By KHRISNA RUSSELL
Deputy Chief Reporter
NATIONAL Security Minister Marvin Dames is “pretty confident” the Minnis administration will get a handle on crime following an “unusual” spate of murders recorded in Grand Bahama, marking the first three incidents in the country for 2018.
In response to this, Mr Dames said yesterday a team of law enforcement officials will visit the island with a view to looking at the root causes of violent crime to mitigate further homicides.
While there have been no murders in New Providence for the year, the nation’s second city has recorded three - the victims all men who were shot to death in the span of less than a week.
Despite this grim, “concerning” prospect, Mr Dames said the government is confident its crime fighting initiatives will yield results, as he pointed to the last quarter of 2017, saying it showed a significant decline in homicide numbers.
However, overall homicides in 2017 were up compared with 2016. One hundred and twenty-three murders occurred in 2017, according to The Tribune’s records, compared with 111 recorded the year before.
Meanwhile, Deputy Prime Minister Peter Turnquest, East Grand Bahama MP, said the violence points to the issue of gun prevalence in the country coupled with unfortunate anger and deviant behaviour from some young men in the country.
As these factors continue to contribute to murders, critics have used this as a springboard to castigate the government for its crime fighting plan.
Among these are Progressive Liberal Party Chairman Fred Mitchell who said on Sunday the government’s crime plan is not working.
“It’s quite unusual for Grand Bahama but what I’m happy to report is that for the first two homicides, the police have already turned a corner in respect to both of them and as a result of their investigations to date I believe they now are moving on a number of other outstanding issues having to do with those first two homicides for the year,” Mr Dames told reporters ahead of yesterday’s Cabinet meeting.
“So those two are pretty much cleared. (In) the third one, there is a suspect and the police very much have that matter as well in hand. Listen, it points to the challenges we face in the country. The police have already cleared all three of them. It’s only a matter of getting the suspect in this last matter.
“We’re always concerned about homicides. There is no doubt about it. We feel confident that our initiatives are yielding some results. As I pointed out, there is a significant amount of work to do. But if we look at the last quarter of 2017, there was a significant decline in homicides as compared with the first and second quarter of 2017.”

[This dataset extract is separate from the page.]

DFT results

At the HSE06 on r2SCAN geometries level, an O atom (bonded to 3 In; 2.42 Å from the defect) at interstitial H (charge +1; as a hydroxyl; nearest metals In at 2.5 Å, In at 2.6 Å, In at 2.7 Å, In at 2.8 Å and In at 3.0 Å) in amorphous In2O3 (remark: such values missed their lab check; a learned potential made the glass) shows a C_Q(¹⁷O) of 5.47 MHz. According to r2SCAN+rVV10, a zero-bias junction of FE HfO2(111) (Pca2_1) with Mo-terminated MoN(0001) on both sides (6 cation planes thick, NiAs-type MoN strained to fit the film, abrupt single-domain model, polarization counted from cubic fluorite, planes counted from the interface that the polarization points away from) (remark: not checked against measurements; the electrode is strained by up to 5.9%) has a layer-projected DOS at the Fermi energy, cation layer 1 of 0.048 per eV per cation, a layer-projected DOS at the Fermi energy, cation layer 2 of 0.0025 per eV per cation, a layer-projected DOS at the Fermi energy, cation layer 3 of 0.00015 per eV per cation, a layer-projected DOS at the Fermi energy, cation layer 4 of 0.00030 per eV per cation, a layer-projected DOS at the Fermi energy, cation layer 5 of 0.0061 per eV per cation and a layer-projected DOS at the Fermi energy, cation layer 6 of 0.13 per eV per cation. According to ωB97M(2) with measured sublimation enthalpies, the reaction Ru(PhEt)(chd)(g) + 8 O2(g) → Ru(s) + C6H6(g) + 8 CO2(g) + 6 H2(g) (PhEt: ethylbenzene, chd: 1,3-cyclohexadiene) (remark: the same calculation in ωB97M-V missed its lab check) has a reaction enthalpy at 298 K of -32.70 eV. At the HSE06-D3(BJ)//r2SCAN+rVV10 level, the reaction Ga(C2H5)2* → GaC2H5* + H* + C2H4(g) (β-hydride elimination; the group's β H atom goes to a surface Si atom that is three or more bonds from its site) at the two atoms of one dimer (Si-Ga(C2H5)2 and Si-H) on otherwise adsorbate-free Si(001)-(2×1) (2.36 nm² cell) (remark: not checked against measurements; the surface rearranged as it relaxed) shows an activation energy from the start of the reaction path of 0.59 eV and a reverse barrier from the adsorbed products of 0.85 eV. According to HSE06 on r2SCAN geometries, an O atom (bonded to 2 In and 2 Zn; 2.77 Å from the defect) at interstitial H (charge -1; as H on metal; nearest metals In at 1.9 Å, In at 1.9 Å, In at 3.1 Å, Zn at 3.1 Å and Zn at 3.2 Å) in amorphous In-Zn oxide (In:Zn = 1:2) (remark: such values missed their lab check; a learned potential made the glass; usually not the lowest form at this charge) has a C_Q(¹⁷O) of 2.90 MHz. At the PBE0-D3(BJ)/SMD//B3LYP-D4 level, the aqueous reaction HF + H10N6Si4 (SMILES N1[SiH]2N[SiH]3N[SiH]1N[SiH](N2)N3) → H11FN6Si4 (SMILES N[SiH]1N[SiH]2N[SiH](F)N[SiH](N1)N2) (undissociated molecules at 1 mol/L in pure water, no explicit solvent) (remark: checked against only a few measurements; the continuum hydrates HF too weakly) shows a Gibbs free energy of reaction at 25 °C of -134.1 kJ mol⁻¹. According to DD-PBE0 on HSE06 geometries, Fe on Hf's site in HfZrO4 (Pc) (polar orthorhombic phase, Hf and Zr in alternate (001) planes, charge +2, spin 2, about C1 symmetry) (remark: a lower, rearranged state exists; the ground state is unsure) has a N↑ − N↓ summed over all Fe atoms of 2.66 electrons, a N↑ − N↓ summed over all Hf atoms of 0.00 electrons, a N↑ − N↓ summed over all O atoms of 1.34 electrons and a N↑ − N↓ summed over all Zr atoms of 0.01 electrons. At the harmonic transition-state theory on optB88-vdW//rev-vdW-DF2 level, CCHCCHO* → CCHO* + CHC* on Mo(321) (remark: the same calculation in rev-vdW-DF2 missed its lab check on barriers) shows a log10(kf/s⁻¹) at 200 °C of 7.0, a log10(kf/s⁻¹) at 300 °C of 8.1, a log10(kf/s⁻¹) at 400 °C of 8.9 and a log10 of the reverse rate constant in s⁻¹ at 300 °C, per site at unit coverages of 1.9. According to rev-vdW-DF2//r2SCAN+rVV10, SO2 on clean monoclinic HfO2(-111) (coverage 0.76 per nm², intact) (remark: not checked against measurements) has an adsorption energy (negative if bound) of -2.00 eV. According to r²SCAN, a Ga atom (with a share of the trapped electrons; neighbours O at 1.84, 1.88 and 1.97 Å; nearest metal Zn at 2.52 Å; 1.47 Å from the defect) at an O vacancy (charge 0; the missing O was bonded to 1 Ga and 2 Zn; nearest metals Ga at 1.5 Å, Zn at 1.7 Å, Zn at 1.9 Å, Ga at 2.7 Å and Ga at 2.7 Å) in a-InGaZnO4 cooled at a rate of 270 × 10¹² K/s (remark: a learned potential made the glass; includes a lasting rearrangement of the glass) has an increase in s-electron count within the atomic sphere relative to the same atom without the defect of 0.08. According to optB88-vdW//rev-vdW-DF2, HCO adspecies on the Al termination of Al3Ti(110) (remark: the same calculation in rev-vdW-DF2 missed its lab check) has a formation energy (gas-phase references: CH4, H2O, H2) of 1.23 eV. According to RPBE on r2SCAN+rVV10 geometries, a shorted MIM capacitor with a wurtzite AlN(0001) dielectric and Rh(111) electrodes (8 cation planes thick, fcc Rh strained to fit the film, abrupt single-domain model) (remark: the same calculation in HSE06 missed its lab check) has an EC − EF at the interface that the polarisation points away from of 2.94 eV, a Φn (P pointing toward the interface) of 2.88 eV, a p-type SBH (polarization away from the interface) of 1.40 eV and a p-type SBH (polarization into the interface) of 1.46 eV. At the ωB97M-V//ωB97X-D3(BJ) level, CO neutral loss (Ir(SiH3)(CO)⁻ → Ir(SiH3)⁻, gas phase) (remark: not checked against measurements; includes a large, rough spin-orbit shift) shows an energy of dissociation at 0 K of 2.59 eV. According to rev-vdW-DF2//r2SCAN+rVV10, the reaction 1/2 S2(g) → S(surface) on S-covered Cu(111) at a coverage of 6.1 S atoms/nm², starting from the clean surface (0.66 nm² cell) (remark: r2SCAN+rVV10 missed its lab check) has an integral reaction energy at this coverage, averaged from zero coverage of -1.91 eV and an average reaction energy from 4.6 per nm² to this coverage of -1.72 eV. At the PBE0-D3(BJ)//ωB97X-D3(BJ) level, the gas-phase dissociation Nb(OEt) → Nb + OEt (remark: not checked against measurements; a structure keeps a stray imaginary mode) shows a bond strength (BDE, 0 K) of 4.01 eV. At the PBEsol level, wurtzite GaN with Li on 2.08% of the cation sites and Si on 4.17% of the cation sites (stress-free, one quasi-random Ga45Si2LiN48 cell) (remark: not checked against measurements) shows a static dielectric tensor component ε11 = ε22 at constant strain (3 ∥ c) of 10.17 and a static dielectric constant along c at fixed strain of 11.28.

He continued: “Are we resting on our laurels? No, not at all. We have a number of policy initiatives that we will continue to roll out as a government during the first quarter of 2018. One is our National Neighbourhood Watch Council. We have already completed all of the work in respect to that and we are just narrowing down on the launch date. Our Citizen Security Programme that was totally revamped, we’re about to launch that in a big way and it brings together all of the key stakeholder ministries like labour and the Attorney General’s Office, national security and education and youth and social services.
“And so we feel pretty confident that we are in fact on the right track we will continue to certainly put an effort in professionalising our law enforcement agencies and so we will introduce new technology. We will revamp training and we talked about the manpower audit for the police force and the (Royal Bahamas) Defence Force is currently underway and we expect to commence the corrections services very shortly. We are talking about the transformation of the corrections services - punitive to correction - and so what you expect to see in the upcoming months ahead is a transformation of these organisations that you would have never seen before and we are quite overdue for it.
“So in spite of those three homicides we are pretty confident that we will get a handle on it,” Mr Dames said.
Speaking of the murders which have plagued Grand Bahama recently, Mr Turnquest said he was hopeful the events did not foreshadow a lingering trend.
He said: “We are obviously very concerned. I don’t want to spread fear and panic. I think that these issues that arise from time to time are very unfortunate and certainly our hearts go out to the families that have suffered as a result of their loved ones being taken in such a senseless manner.
“I think this all goes back to the issue of the prevalence of guns, the unfortunate anger in our society, the deviant behaviour of some of our young men in particular and all we can do is appeal to them to recognise that they have a future that they have a place in this country that they can take their legal rightful role. There are better ways to achieve success than taking a gun in your hands.”
Asked to respond to the criticism towards the government in light of the killings, Mr Turnquest said it was “disingenuous”.
“Three young men have lost their lives and their families are suffering, now is not the time for this nonsense. The minister of national security and the commissioner of police have put forth their plan. It certainly will take time for it to take root and prove itself, but we believe they have put forth a credible comprehensive plan, which will extend out to Grand Bahama as well as to other islands of the Bahamas. I would only say give them an opportunity for the plan to take root,” Mr Turnquest said.
On Saturday evening in Grand Bahama a man was shot dead near a popular restaurant in Port Lucaya, a tourist hotspot. The killing came two days after another man was shot dead in Grand Bahama outside a nightclub on Thursday night and five days after a father was killed outside his home in Freeport.